After regaling the 350 graduates and a Hofheinz Pavilion crowd of family and friends with jokes and humorous anecdotes from his storied career, Giuliani outlined six personal and professional tips for becoming a leader:

  • Beliefs and Goals:  Set your standards and stick to them. If you go with the polls or others’ opinions, “the others are the leaders and you are the follower.” Develop a clear vision. “A leader points the way to the future.”
  • Optimism:  “An optimist doesn’t ignore problems, he absorbs them and figures out how to solve them.”  Would you follow a pessimist who only sees the problems and downside of an issue, he asked? “I want you to be an optimist even if you’re not,” he joked, “because optimists have more friends.”
  • Take risks:  Don’t be afraid to express your ideas or pursue your goals.
  • Train:  “Relentless preparation” is a key to success in law. Nothing should happen in the courtroom that you haven’t already anticipated. He said as mayor of New York City he thought he was prepared for any eventuality.  Then came 9/11.  But preparation in dealing with other crises helped him make decisions even during the nightmare that was beyond anything he had ever imagined.
  • Teamwork:  Recognize your weaknesses and find someone who can help you. A successful team is a balancing of strengths and weaknesses. “If you don’t think you have any weaknesses, ask your wife or husband.”
  • Caring:  Genuinely care about the people you represent as well as colleagues. “When things go wrong, be there.”

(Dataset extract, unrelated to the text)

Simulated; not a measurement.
{"formula": "Nb0.25W0.75S2", "space_group": "R3m", "property": "random alloy", "of": {"alloy": "Nb1-xWxS2", "x": 0.75}, "method": {"name": "r²SCAN+rVV10 on a special quasirandom cell of 60 atoms, at 0 K and without the entropy of mixing", "program": "The DFT code, and icet 4.0 for the arrangement", "known_error": "We have no test on such alloys, and in our tests on eight alloys of two metals, the mixing energy missed the measured or fitted one by 17 meV per atom on average, and by 48 in Cu–Au."}, "notes": ["The distances are means over each shared site's 6 nearest atoms.", "The formation energy is relative to bcc Nb, bcc W and orthorhombic S₈."], "structure": {"cell": {"a": 3.223, "c": 18.297}, "sites": [[{"Nb": 0.25, "W": 0.75}, "3a", 0, 0, 0], ["S", "3a", 0, 0, 0.2488], ["S", "3a", 0, 0, 0.4179]], "relaxed_in": "r²SCAN+rVV10", "starting_structure": "one between the relaxed NbS2 and WS2, both begun in the structure of NbS2, which is a calculated one from the Materials Project"}, "values": {"mixing_energy_meV_per_atom": 2.2, "interaction_parameter_eV_per_shared_site": 0.036, "formation_energy_eV_per_atom": -0.99, "net_spin_moment_μB_per_atom": 0.0, "density_g_per_cm3": 6.82, "volume_Å3_per_atom": 18.29, "volume_above_vegards_law_percent": -1.2, "mean_nearest_neighbour_distances_Å": {"Nb–S": 2.46, "W–S": 2.41}}, "ground_state": {"method": "r²SCAN+rVV10", "program": "dft", "energy_above_hull_meV_per_atom": 2}, "notes_on_the_results": {"notes": ["The cell has no gap in r²SCAN+rVV10, so HSE06 wasn't run.", "By a learned potential, NbS2 would distort in this structure and gain 1 meV per atom. Its energy and volume leave that out, while the alloy's cell was free to distort, so the mixing energy may be too low, and the departure from Vegard's law may be the distortion's.", "The mixing energy takes the end members on the cell's own k-points, and would be 2.2 meV per atom with them on their usual meshes. In our tests on small cells of metals, the k-points left errors of up to 4 meV per atom in the mixing energy.", "The cell's spins were started in the antiferromagnetic order that was found for NbS2. No other start was tried, so a lower state may exist, and a real alloy's spins may be disordered. The mixing energy is taken from each end member's own lowest state, which for WS2 has no moments.", "The cell ended with next to no moment.", "The structure is the supercell's average, in NbS2's symmetry, and the atoms lie up to 0.08 Å from its sites. A learned potential took the relaxation's first steps, and DFT finished it.", "Another structure of this formula, one from the Materials Project in space group Pmm2, lies 8 meV per atom above the crystal."]}, "run_times": {"this_property": ["r²SCAN+rVV10 single point, 7 runs: from 4 s (3 atoms, 196 k-points, spin-polarised) to 38 s (12 atoms, 400 k-points, spin-polarised, light settings) on 4 vCPUs, summing to 75 s.", "r²SCAN+rVV10 single point, 6 runs (spin-polarised, light settings): from 6 s (6 atoms, 432 k-points) to 16 s (12 atoms, 216 k-points) on 16 vCPUs (AMD EPYC), summing to 61 s.", "r²SCAN+rVV10 relaxation, 2 runs (3 atoms, spin-polarised): 22 s (722 k-points, 7 steps) and 51 s (4,000 k-points, 4 steps) on 4 vCPUs (Intel Xeon).", "r²SCAN+rVV10 relaxation, 2 runs (spin-polarised): 18 s (12 atoms, 80 k-points, 7 steps) and 27 s (3 atoms, 4,800 k-points, 4 steps) on 16 vCPUs (Intel Xeon).", "r²SCAN+rVV10 relaxation (12 atoms, 1,200 k-points, spin-polarised, 2 steps): 5 s on one H100 GPU.", "r²SCAN+rVV10 single point with band energies, 3 runs (12 atoms, 1,200 k-points, spin-polarised): from 5 s (bands at 31 k-points) to 6 s (bands at 170 k-points) on one H100 GPU, summing to 16 s.", "The learned potential PET-MAD, first guess at the structure, which DFT may not use (3 atoms): 15 s on 4 vCPUs (AMD EPYC).", "r²SCAN+rVV10 single point, 2 runs (3 atoms, 196 k-points, spin-polarised): 5 to 6 s each on 4 vCPUs (AMD EPYC).", "r²SCAN+rVV10 single point, 4 runs: from 5 s (3 atoms, 2,000 k-points) to 2.0 min (60 atoms, 100 k-points) on 16 vCPUs (AMD EPYC), summing to 4.0 min.", "r²SCAN+rVV10 relaxation, 4 runs (3 atoms): from 7 s (196 k-points, 5 steps) to 9 s (196 k-points, 7 steps) on 4 vCPUs (AMD EPYC), summing to 31 s.", "r²SCAN+rVV10 relaxation, 2 runs (60 atoms, 3×3×3 k-mesh, spin-polarised, 4 steps): 2.8 to 4.7 min each on 16 vCPUs (AMD EPYC).", "r²SCAN+rVV10 single point with band energies, 2 runs (3 atoms, 196 k-points): 4 s (bands at 37 k-points) and 7 s (bands at 151 k-points) on 4 vCPUs (AMD EPYC).", "The learned potential PET-OMat, relaxations of the shaken end members, with the choice of their supercell (60 atoms): 1.9 min on 4 vCPUs (AMD EPYC).", "icet and the learned potential PET-OMat, search for a special quasirandom structure, and its relaxation to start DFT from (60 atoms): 76 s on 4 vCPUs (AMD EPYC).", "r²SCAN+rVV10 relaxation, unconverged (60 atoms, 3×3×3 k-mesh, spin-polarised, 6 steps): 6.9 min on 16 vCPUs (Intel Xeon).", "Together these used 5.8 vCPU-hours and 21 s of an H100.", "Its runs, timed or not, include those on its pure end members."]}}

Earlier, Dean Raymond T. Nimmer, University of Houston President and Chancellor Renu Khator, Regent Jarvis B. Hollingsworth and Law Alumni Association President Warren W. Harris congratulated the graduates.
Nimmer praised the graduates as well as the faculty and staff which combined have made the Law Center a Tier One law school, ranking among the best in the nation in numerous categories.

“I am proud of your degree and I am sure you are proud of it too,” Khator told the graduates. “I would give you some advice, but you have done well enough without it.”

Hollingsworth reminded the class that 80 percent of Law Center graduates remain in the Houston area “and drive our community. We populate this city.”

Harris welcomed graduates to the Alumni Association and joked that the best part about the organization is that it has no dues, and no exams. He urged the group of new lawyers to “stand up and take charge” and be proud of their new profession. He told them about a discussion he recently had with a group of eight- and nine-year-olds. “What do lawyers do?” he asked them, and their overwhelming response was, “Lawyers help people.”